The spirit of innovation lives on in our vibrant tech sector that uses the latest technology to do good. More than 105,000 British Columbians are working in the tech sector, and another 50,000 work in tech careers in other sectors.
Their work in technology is strengthening our healthcare and education systems, and it’s making our resource sector more competitive and environmentally sustainable. In government services, in banking, and in retail, tech is helping people connect.
Tech drives about seven percent of our economy. We’re highly ranked for our connectivity to the rest of the globe, and our tech players are strong in rapidly adapting to emerging trends. But there are challenges too. It’s hard to keep up with the sector’s growth and the possibility of 30,000 jobs going unfilled by 2021 puts us at risk of falling behind.
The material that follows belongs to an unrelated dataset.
{"compound": "Cu2Al3", "space_group": "P-3m1", "system": "Al on Cu's site", "method": "r2SCAN + dilute-defect thermodynamics with r2SCAN vibrations", "remark": "not checked against measurements", "log10 ceq (per lattice site) at 400 °C, stoichiometric composition": -9.2, "base-10 logarithm of the equilibrium number of defects per lattice site at 400 °C in off-stoichiometric material with 0.2 at.% excess aluminum": -9.1, "base-10 logarithm of the equilibrium number of defects per lattice site at 400 °C in off-stoichiometric material with 0.2 at.% excess copper": -9.4}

B.C. needs many more large, home-grown companies that are global players. These anchor companies are the foundation of a strong ecosystem, fueling sustained growth and creating new spin-offs as they expand.
All these challenges are surmountable, if we have the ambition and determination to work together to tackle them. Now is the time to be bold and BC Tech is ready and willing to work across our sector and with governments to get the job done.
We need to shake-up our education system even further–embracing the positive new K-12 curriculum changes while helping teachers and schools bring it to life with modern tools. We need to be unapologetic champions of continued growth of post-secondary seats in science, technology, engineering, art, and mathematics – the STEAM disciplines. And, as the speed of economic change accelerates, we need to make sure mid-career retraining is available so workers can learn the skills needed to play key roles in the new economy.
On the business development front, B.C. entrepreneurs need to have access to capital–an essential to help them grow their startups into mature companies. We need to support companies as they take their innovations to market so they can grow their sales and exports at the same time as they invest in R&D.
And, above all, we must tear down the barriers inside the sector and between the tech sector and the rest of the economy. Today, every company is a tech company. In mining, in forestry, in agriculture, and in every sector you can imagine, tech is building a brighter future by making sure companies are set up to thrive for the long term in every corner of our province.
It will take hard work, determination, and the courage to take bold steps, but it will unlock limitless opportunities for our children, our communities, and our province.